__Study text__:
__________________________________________________

Amaryllis belladona in Connecticut
Judy Glattstein (Thu, 13 Aug 2009 11:58:23 PDT)

The Amaryllis belladona I flowered in the open garden was in Wilton,
Connecticut. "Open" in that the bulbs (all two of them) were outdoors,
close to house foundation and sheltered under the deep roof overhang.

This garden had the gardener's holy grail of high organic, moist yet
well-drained soil. The west-facing slope from street down to plateau
where the house was situated was gravel two feet down, which was as deep
as I ever felt like digging. The neighborhood was underlain with a
stratified drift aquifer. Tulipa aucheriana (one bulb) planted on that
slope multiplied into a nice little colony - until, that is, deer moved
into the neighborhood and ate them. Dicentra peregrina also did very
nicely there.

In the wooded section (slope down from behind house to lower flat
portion of property) with five 100-year-old white oak trees, Cyclamen
coum, C. hederifolium, C. fatrense, C. europeum, C. repandum were
thriving and reseeding. Trillium also liked it there.

I was looking in my old notebook for information on the flowering of
Amaryllis belladona, didn't find it but did find a note about Mirabilis
longiflora waking up in April 1993. In a pot, to be sure. I still have
the same plant so that's rather nice and reassuring. Means I can keep
some plants alive for a respectable time frame.

__________________________________________________

__What to produce__:
Answer these questions from the Connecticut garden post above.
1. What sheltered the two Amaryllis bulbs growing close to the house foundation?
2. Which animals ate the colony of Tulipa aucheriana?
3. According to the writer's old notebook, which plant woke up in April 1993?

__Data provided__:

__________________________________________________

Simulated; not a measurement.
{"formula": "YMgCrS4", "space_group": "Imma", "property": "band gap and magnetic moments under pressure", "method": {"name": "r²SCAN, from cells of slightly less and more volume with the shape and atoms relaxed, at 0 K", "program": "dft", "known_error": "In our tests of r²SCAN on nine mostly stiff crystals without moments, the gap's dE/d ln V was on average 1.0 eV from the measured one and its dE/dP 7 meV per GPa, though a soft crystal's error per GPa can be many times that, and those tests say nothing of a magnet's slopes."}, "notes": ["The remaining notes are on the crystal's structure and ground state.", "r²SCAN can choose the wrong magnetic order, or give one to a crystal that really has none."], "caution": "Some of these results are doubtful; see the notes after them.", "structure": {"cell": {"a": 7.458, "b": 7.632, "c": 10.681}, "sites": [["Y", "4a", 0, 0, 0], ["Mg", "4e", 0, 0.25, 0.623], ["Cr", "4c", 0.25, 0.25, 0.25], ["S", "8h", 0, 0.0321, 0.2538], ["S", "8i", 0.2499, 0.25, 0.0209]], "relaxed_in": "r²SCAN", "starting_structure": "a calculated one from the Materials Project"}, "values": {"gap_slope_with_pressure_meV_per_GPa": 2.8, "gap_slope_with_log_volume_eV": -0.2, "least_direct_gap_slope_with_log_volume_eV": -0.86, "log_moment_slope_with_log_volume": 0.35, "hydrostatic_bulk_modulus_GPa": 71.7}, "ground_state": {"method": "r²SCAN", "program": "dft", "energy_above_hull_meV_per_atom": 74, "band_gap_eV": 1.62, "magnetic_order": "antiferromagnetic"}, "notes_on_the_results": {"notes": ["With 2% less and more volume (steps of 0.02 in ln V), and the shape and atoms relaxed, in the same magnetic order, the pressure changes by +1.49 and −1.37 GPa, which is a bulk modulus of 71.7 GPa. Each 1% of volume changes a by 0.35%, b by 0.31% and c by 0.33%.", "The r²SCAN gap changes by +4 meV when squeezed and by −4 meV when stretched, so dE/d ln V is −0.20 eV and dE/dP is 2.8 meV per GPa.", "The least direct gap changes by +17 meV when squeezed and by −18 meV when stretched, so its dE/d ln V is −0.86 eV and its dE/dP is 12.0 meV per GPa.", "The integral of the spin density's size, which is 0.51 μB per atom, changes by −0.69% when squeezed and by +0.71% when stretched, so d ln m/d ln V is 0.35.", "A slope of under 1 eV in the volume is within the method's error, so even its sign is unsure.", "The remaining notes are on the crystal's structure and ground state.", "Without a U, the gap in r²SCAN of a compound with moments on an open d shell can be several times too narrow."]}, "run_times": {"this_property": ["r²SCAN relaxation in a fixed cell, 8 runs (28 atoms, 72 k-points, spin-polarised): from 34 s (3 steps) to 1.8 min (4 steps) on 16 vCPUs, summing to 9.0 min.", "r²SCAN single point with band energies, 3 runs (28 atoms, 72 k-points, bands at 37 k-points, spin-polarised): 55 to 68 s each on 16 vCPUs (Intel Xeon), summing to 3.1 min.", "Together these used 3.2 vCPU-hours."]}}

__________________________________________________

__Problem solution__:
1. The deep roof overhang.
2. Deer.
3. Mirabilis longiflora.